Sunday, June 29, 2003

Alive and Well


Conventions offer a variety of disability education

Debra Kendrick

Whether disability is new in your life or a familiar characteristic, opportunities to learn about new products, techniques, and legislation directly related to that specific disability can be an excellent way to recharge batteries and expand horizons. Summer months are filled with conventions, conferences, and workshops of particular interest to people with disabilities and their families. Here are just a few that are coming up.

• National Federation of the Blind 2003 convention, Galt House Hotel, Louisville, now-July 4. Whether you drive down for a day or camp out for the entire week, this annual convention will offer something for everyone experiencing vision loss. Workshops for parents, students, and every profession from law to education to social work and more are offered throughout the week. Daily plenary sessions, resembling a political convention, feature representatives from government, education, technology, and others addressing issues of relevance to people who are blind. Wandering the exhibit hall will give you an overview of products available for work and play of particular interest to those with impaired vision.

For more information, visit www.nfb.org or call (410) 659-9314.

• American Council of the Blind 42nd National Convention, David L. Lawrence Convention Center, Pittsburgh, July 5-12.

Another national gathering of blind and visually impaired people, this convention offers workshops for visually impaired artists, teachers, lawyers, and more, as well as a variety of social events. Daily general sessions feature speakers on civil rights, technology, and employment, and a large exhibit hall offers a closer look at assistive technology and other products designed for people who are blind or visually impaired.

For more information, visit www.acb.org or call (202) 467-5081.

• National Down Syndrome Society 2003 Conference, Adam's Mark Hotel, St. Louis, July 10-13.

Titled "Making a Difference Together," this event will focus on education, socialization, independent living and advocacy for acceptance and inclusion of people with Down syndrome. The three conference tracks are designed to offer workshops for parents and professionals, as well as for teens and adults with Down syndrome.

For more information, visit www.ndss.org or call (800) 221-4602.

• Autism Society of America National Conference, Pittsburgh Westin Center Hotel, Pittsburgh, July 16-20. For both families and professionals, this event features workshops and speakers on the many, varied disabilities occurring in the autism spectrum.

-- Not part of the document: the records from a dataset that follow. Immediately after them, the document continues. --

DFT results

amorphous Al47Mg33Si20 oxide / r2SCAN (remark: a learned potential made the glass) / formation energy: -3.021 eV/atom
In₂O₃-Al₂O₃-HfO₂ glass (23 mol% HfO₂ and 11.5 mol% Al₂O₃, balance In₂O₃) / r2SCAN (remark: a learned potential made the glass) / static dielectric constant: 15.0
amorphous Si44Te56 / r2SCAN with HSE06's shift (remark: a learned potential made the glass; this method failed a lab check: Tauc gap, between like materials) / theoretical Tauc gap: 1.21 eV
amorphous Ge24In19Te51S6 / r2SCAN (remark: a learned potential made the glass) / static dielectric constant: 27.0
La₂O₃/Nb₂O₅-doped TiO₂ glass (17.3 mol% La₂O₃ and 6.2 mol% Nb₂O₅) / r2SCAN (remark: a learned potential made the glass) / static dielectric constant: 25.7
Se₇₄Ge₁₆Sn₁₀ glass / r2SCAN+rVV10 (remark: a learned potential made the glass) / density: 4.384 g/cm³ / Young's modulus: 14.7 GPa / mean coordination: 2.52 / mean bond length: 2.435 Å / formation energy: -0.174 eV/atom
S₅₉Ge₂₉Si₁₂ glass / r2SCAN+rVV10 (remark: a learned potential made the glass) / density: 2.856 g/cm³ / Young's modulus: 21.4 GPa / mean coordination: 2.76 / mean bond length: 2.267 Å / formation energy: -0.362 eV/atom
Hf₀.₆₅Ba₀.₃₅O₀.₉₉N₀.₄₄ glass / r2SCAN (remark: a learned potential made the glass) / static dielectric constant: 17.8
Sn₀.₆₄Zn₀.₃₆O₁.₆₄ glass / r2SCAN+rVV10 (remark: a learned potential made the glass) / density: 6.343 g/cm³ / Young's modulus: 117 GPa / mean coordination of the cations: 5.35 / mean bond length: 2.046 Å / formation energy: -1.71 eV/atom
Si₀.₇₅Mg₀.₂₅O₀.₇₇N₀.₆₅ glass / r2SCAN (remark: a learned potential made the glass) / static dielectric constant: 7.89
amorphous Si76Y24 oxynitride with 54% N / r2SCAN with HSE06's shift (remark: a learned potential made the glass) / theoretical Tauc gap: 4.63 eV / refractive index at 633 nm: 1.932
amorphous B60H20Si20 at 1.892 g/cm³ / r2SCAN (remark: a learned potential made the glass) / static dielectric constant: 11.7
Al₂O₃-HfO₂-MgO glass (29.8 mol% MgO and 24.2 mol% Al₂O₃, balance HfO₂) / r2SCAN (remark: a learned potential made the glass) / static dielectric constant: 13.4
In₀.₈₉W₀.₁₁O₁.₆₆₅ glass / r2SCAN (remark: a learned potential made the glass) / static dielectric constant: 16.6
HfO₂-ZrO₂-TeO₂ glass (34 mol% ZrO₂ and 17 mol% TeO₂, balance HfO₂) / r2SCAN+rVV10 (remark: a learned potential made the glass) / density: 7.303 g/cm³ / Young's modulus: 121 GPa / mean coordination of the cations: 6.01 / mean bond length: 2.101 Å / formation energy: -3.24 eV/atom
amorphous Sn80In20 oxide / r2SCAN+rVV10 (remark: a learned potential made the glass) / density: 6.541 g/cm³ / Young's modulus: 115 GPa / mean coordination of the cations: 5.86 / mean bond length: 2.085 Å / formation energy: -1.73 eV/atom
Al₂O₃-doped ZnO glass (14.9 mol% Al₂O₃) / r2SCAN (remark: a learned potential made the glass) / static dielectric constant: 11.5
Se₅₀As₂₂Sn₁₅Ge₁₃ glass / r2SCAN with HSE06's shift (remark: a learned potential made the glass; this method failed a lab check: Tauc gap, between like materials) / theoretical Tauc gap: 1.09 eV
Se₈₁Ge₉As₅Sb₅ glass / r2SCAN+rVV10 (remark: a learned potential made the glass) / density: 4.364 g/cm³ / Young's modulus: 14.0 GPa / mean coordination: 2.29 / mean bond length: 2.413 Å / formation energy: -0.0406 eV/atom
SiO₂-MgO-La₂O₃-Al₂O₃ glass (27.1 mol% MgO, 11.8 mol% La₂O₃ and 5.9 mol% Al₂O₃, balance SiO₂) / HSE06 (remark: a learned potential made the glass) / theoretical gap with tail states: 5.54 eV
SiO₂-Al₂O₃-TiO₂ glass (25 mol% Al₂O₃ and 18.7 mol% TiO₂, balance SiO₂) / r2SCAN+rVV10 (remark: a learned potential made the glass) / density: 2.677 g/cm³ / Young's modulus: 81.8 GPa / mean coordination of the cations: 4.25 / mean bond length: 1.735 Å / formation energy: -3.07 eV/atom
amorphous Si38Ba35B27 oxide / r2SCAN (remark: a learned potential made the glass) / static dielectric constant: 8.94
Se₉₁As₉ glass / r2SCAN+rVV10 (remark: a learned potential made the glass) / density: 4.245 g/cm³ / Young's modulus: 12.3 GPa / mean coordination: 2.10 / mean bond length: 2.375 Å / formation energy: 0.0618 eV/atom
Se₈₆As₁₄ glass / r2SCAN with HSE06's shift (remark: a learned potential made the glass; this method failed a lab check: Tauc gap, between like materials) / theoretical Tauc gap: 1.48 eV
Al₂O₃-La₂O₃-SiO₂ glass (32.7 mol% La₂O₃ and 23 mol% SiO₂, balance Al₂O₃) / a learned potential / density: 4.308 g/cm³ / number density: 71.10 atoms/nm³ / mean coordination of the cations: 5.239
In₂O₃-MgO glass (36.1 mol% MgO, balance In₂O₃) / r2SCAN (remark: a learned potential made the glass) / static dielectric constant: 14.7
HfO₂-La₂O₃-SiO₂ glass (19.7 mol% SiO₂ and 15.6 mol% La₂O₃, balance HfO₂) / r2SCAN (remark: a learned potential made the glass) / static dielectric constant: 17.3
Ta₂O₅-Ga₂O₃-BaO glass (24.6 mol% BaO and 16.7 mol% Ga₂O₃, balance Ta₂O₅) / r2SCAN+rVV10 (remark: a learned potential made the glass) / density: 7.123 g/cm³ / Young's modulus: 84.2 GPa / mean coordination of the cations: 5.89 / mean bond length: 2.127 Å / formation energy: -2.93 eV/atom
amorphous Si21In5Te52Se22 / r2SCAN+rVV10 (remark: a learned potential made the glass) / density: 4.513 g/cm³ / Young's modulus: 14.9 GPa / mean coordination: 2.59 / mean bond length: 2.551 Å / formation energy: -0.130 eV/atom
In₀.₆Sn₀.₃Zn₀.₁O₁.₆ glass / r2SCAN (remark: a learned potential made the glass) / static dielectric constant: 16.7
In₂O₃-Ga₂O₃-SiO₂ glass (36.1 mol% SiO₂ and 22.1 mol% Ga₂O₃, balance In₂O₃) / r2SCAN with HSE06's shift (remark: a learned potential made the glass) / refractive index at 633 nm: 1.897
Te₅₀Sb₂₇Ge₁₇Se₆ glass / r2SCAN with HSE06's shift (remark: a learned potential made the glass; this method failed a lab check: Tauc gap, between like materials) / theoretical Tauc gap: 0.693 eV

First-principles data

| Compound | Symmetry | Functional | Result |
|---|---|---|---|
| C18H19NO | P-1 | r²SCAN+rVV10 | density of states effective mass for electrons 2.8 m0; Nc at 300 K 1.2e+20 cm^-3; energy separation between the two lowest conduction bands 0.10 eV; mh 16 m0; valence-band density-of-states effective mass 8.7 m0; NV (300 K) 6.4e+20 cm^-3 |
| Tl3Ac2PuS6 | C2/m | r²SCAN+rVV10 | density of states effective mass for electrons 13 m0; Nc at 300 K 1.2e+21 cm^-3; energy distance to the next-lowest conduction band with the same spin orientation 0.06 eV; valence-band density-of-states effective mass 19 m0; NV (300 K) 2.1e+21 cm^-3; splitting between the top valence band and the next same-spin band 0.14 eV |
| BaHoAuTe3 | Cmcm, orthorhombic | r²SCAN+rVV10 | density of states effective mass for electrons 0.97 m0; Nc at 300 K 2.4e+19 cm^-3; energy separation between the two lowest conduction bands 0.10 eV; mh 0.37 m0; valence-band density-of-states effective mass 0.44 m0; NV (300 K) 7.3e+18 cm^-3 |
| Sr(AsF6)(BF4) | Pnma, orthorhombic | r2SCAN | density of states effective mass for electrons 1.2 m0; Nc at 300 K 3.4e+19 cm^-3; energy separation between the two lowest conduction bands 0.22 eV; mh 28 m0; valence-band density-of-states effective mass 14 m0; NV (300 K) 1.3e+21 cm^-3 |
| RbAgYBr5 | C2/c, monoclinic | r²SCAN+rVV10 | density of states effective mass for electrons 0.71 m0; Nc at 300 K 1.5e+19 cm^-3; energy separation between the two lowest conduction bands 0.34 eV; mh 2.1 m0; valence-band density-of-states effective mass 1.8 m0; NV (300 K) 6.2e+19 cm^-3 |
| Sr4N2IF | R-3m, rhombohedral | r2SCAN | density of states effective mass for electrons 0.37 m0; Nc at 300 K 5.5e+18 cm^-3; energy separation between the two lowest conduction bands 1.60 eV; mh 14 m0; valence-band density-of-states effective mass 29 m0; NV (300 K) 3.9e+21 cm^-3 |
| BaCuOsO6 | C2, monoclinic | r2SCAN | density of states effective mass for electrons 8.2 m0; Nc at 300 K 5.9e+20 cm^-3; energy distance to the next-lowest conduction band with the same spin orientation 0.01 eV; mh 3.3 m0; valence-band density-of-states effective mass 3.7 m0; NV (300 K) 1.8e+20 cm^-3 |
| Sr2GeTe4 | Ama2, orthorhombic | r²SCAN+rVV10 | density of states effective mass for electrons 0.30 m0; Nc at 300 K 4.2e+18 cm^-3; energy separation between the two lowest conduction bands 1.04 eV; mh 1.1 m0; valence-band density-of-states effective mass 1.9 m0; NV (300 K) 6.6e+19 cm^-3 |
| RbNa3Au2Sb2 | Pm | r²SCAN+rVV10 | density of states effective mass for electrons 0.30 m0; Nc at 300 K 4.1e+18 cm^-3; energy separation between the two lowest conduction bands 0.93 eV; mh 1.1 m0; valence-band density-of-states effective mass 2.1 m0; NV (300 K) 7.8e+19 cm^-3 |
| CaYP7O20 | C2/c, monoclinic | r2SCAN | density of states effective mass for electrons 0.57 m0; Nc at 300 K 1.1e+19 cm^-3; energy separation between the two lowest conduction bands 0.69 eV; mh 25 m0; valence-band density-of-states effective mass 11 m0; NV (300 K) 9.8e+20 cm^-3 |
| Cs2Ce2HfS6 | C2/m, monoclinic | r²SCAN+rVV10 | density of states effective mass for electrons 0.68 m0; Nc at 300 K 1.4e+19 cm^-3; energy distance to the next-lowest conduction band with the same spin orientation 0.24 eV; energy offset to the CBM of the other spin channel 0.12 eV; mh 46 m0; valence-band density-of-states effective mass 12 m0 |
| Cs2RbRhO2 | Pnnm, orthorhombic | r²SCAN+rVV10 | density of states effective mass for electrons 20 m0; Nc at 300 K 2.3e+21 cm^-3; energy distance to the next-lowest conduction band with the same spin orientation 0.00 eV; mh 3.0 m0; valence-band density-of-states effective mass 6.0 m0; NV (300 K) 3.7e+20 cm^-3 |
| La3Ga2AlO9 | P-3m1, trigonal | r2SCAN | density of states effective mass for electrons 0.97 m0; Nc at 300 K 2.4e+19 cm^-3; energy separation between the two lowest conduction bands 0.00 eV; mh 1.7 m0; valence-band density-of-states effective mass 7.6 m0; NV (300 K) 5.3e+20 cm^-3 |
| Rb2PaPuO6 | P4/mmm, tetragonal | r2SCAN | density of states effective mass for electrons 12 m0; Nc at 300 K 9.9e+20 cm^-3; energy distance to the next-lowest conduction band with the same spin orientation 0.23 eV; mh 27 m0; valence-band density-of-states effective mass 26 m0; NV (300 K) 3.3e+21 cm^-3 |
| PbMnPtO6 | P-31c, trigonal | r2SCAN | density of states effective mass for electrons 0.63 m0; Nc at 300 K 1.3e+19 cm^-3; energy distance to the next-lowest conduction band with the same spin orientation 0.73 eV; mh 4.2 m0; valence-band density-of-states effective mass 7.6 m0; NV (300 K) 5.3e+20 cm^-3 |
| SrV2SiO8 | P-3, trigonal | r2SCAN | density of states effective mass for electrons 18 m0; Nc at 300 K 2e+21 cm^-3; energy separation between the two lowest conduction bands 0.00 eV; mh 2.5 m0; valence-band density-of-states effective mass 3.3 m0; NV (300 K) 1.5e+20 cm^-3 |
| Fr2NaMoI6 | Fm-3m | r²SCAN+U+rVV10 | density of states effective mass for electrons 0.66 m0; Nc at 300 K 1.3e+19 cm^-3; energy distance to the next-lowest conduction band with the same spin orientation 0.32 eV; mh 1.3 m0; valence-band density-of-states effective mass 4.4 m0; NV (300 K) 2.3e+20 cm^-3 |
| Rb3PmSm2S6 | C2/m | r²SCAN+rVV10 | density of states effective mass for electrons 1.4 m0; Nc at 300 K 3.9e+19 cm^-3; energy separation between the two lowest conduction bands 0.38 eV; mh 0.90 m0; valence-band density-of-states effective mass 1.8 m0; NV (300 K) 6e+19 cm^-3 |
| Zn2MnPN4 | I-42m, tetragonal | r2SCAN | density of states effective mass for electrons 0.84 m0; Nc at 300 K 1.9e+19 cm^-3; energy distance to the next-lowest conduction band with the same spin orientation 1.83 eV; mh 0.60 m0; valence-band density-of-states effective mass 0.86 m0; NV (300 K) 2e+19 cm^-3 |
| RbKMg2H6 | P4/mmm, tetragonal | r2SCAN | density of states effective mass for electrons 0.37 m0; Nc at 300 K 5.6e+18 cm^-3; energy separation between the two lowest conduction bands 1.30 eV; mh 0.75 m0; valence-band density-of-states effective mass 1.7 m0; NV (300 K) 5.7e+19 cm^-3 |
| Cs3Rb2ReO6 | C2/m | r2SCAN | density of states effective mass for electrons 1.3 m0; Nc at 300 K 3.9e+19 cm^-3; energy separation between the two lowest conduction bands 0.29 eV; mh 6.5 m0; valence-band density-of-states effective mass 15 m0; NV (300 K) 1.4e+21 cm^-3 |
| K4PtP2S8 | P-1, triclinic | r²SCAN+rVV10 | density of states effective mass for electrons 2.4 m0; Nc at 300 K 9.4e+19 cm^-3; energy separation between the two lowest conduction bands 0.51 eV; mh 4.5 m0; valence-band density-of-states effective mass 6.7 m0; NV (300 K) 4.3e+20 cm^-3 |
| NaTlSr2Br6 | R3, rhombohedral | r²SCAN+rVV10 | density of states effective mass for electrons 0.95 m0; Nc at 300 K 2.3e+19 cm^-3; energy separation between the two lowest conduction bands 1.04 eV; mh 5.4 m0; valence-band density-of-states effective mass 7.3 m0; NV (300 K) 4.9e+20 cm^-3 |
| PdS2O7 | P21/c | r2SCAN | density of states effective mass for electrons 19 m0; Nc at 300 K 2e+21 cm^-3; energy distance to the next-lowest conduction band with the same spin orientation 0.00 eV; mh 6.6 m0; valence-band density-of-states effective mass 7.3 m0; NV (300 K) 4.9e+20 cm^-3 |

For more information, call the Autism Society at (301) 657-0881 or (800) 328-8476 or send e-mail to Cathy Thoren at conference@autism-society.org or visit www.autism-society.org.

• Abilities Expo 2003, Donald E. Stephens Convention Center, Chicago, Aug. 15-17. This large commercial show gathers a wide range of vendors whose products are designed to facilitate work productivity, recreation and daily living activities for people with disabilities, senior citizens, care givers and health care professionals. Products featured run the gamut from computers to athletic equipment to mobility aids to devices for daily living. Educational workshops on learning to drive with controls adapted for a person with a physical disability, acquiring accessible housing, playing adaptive sports and more are also available.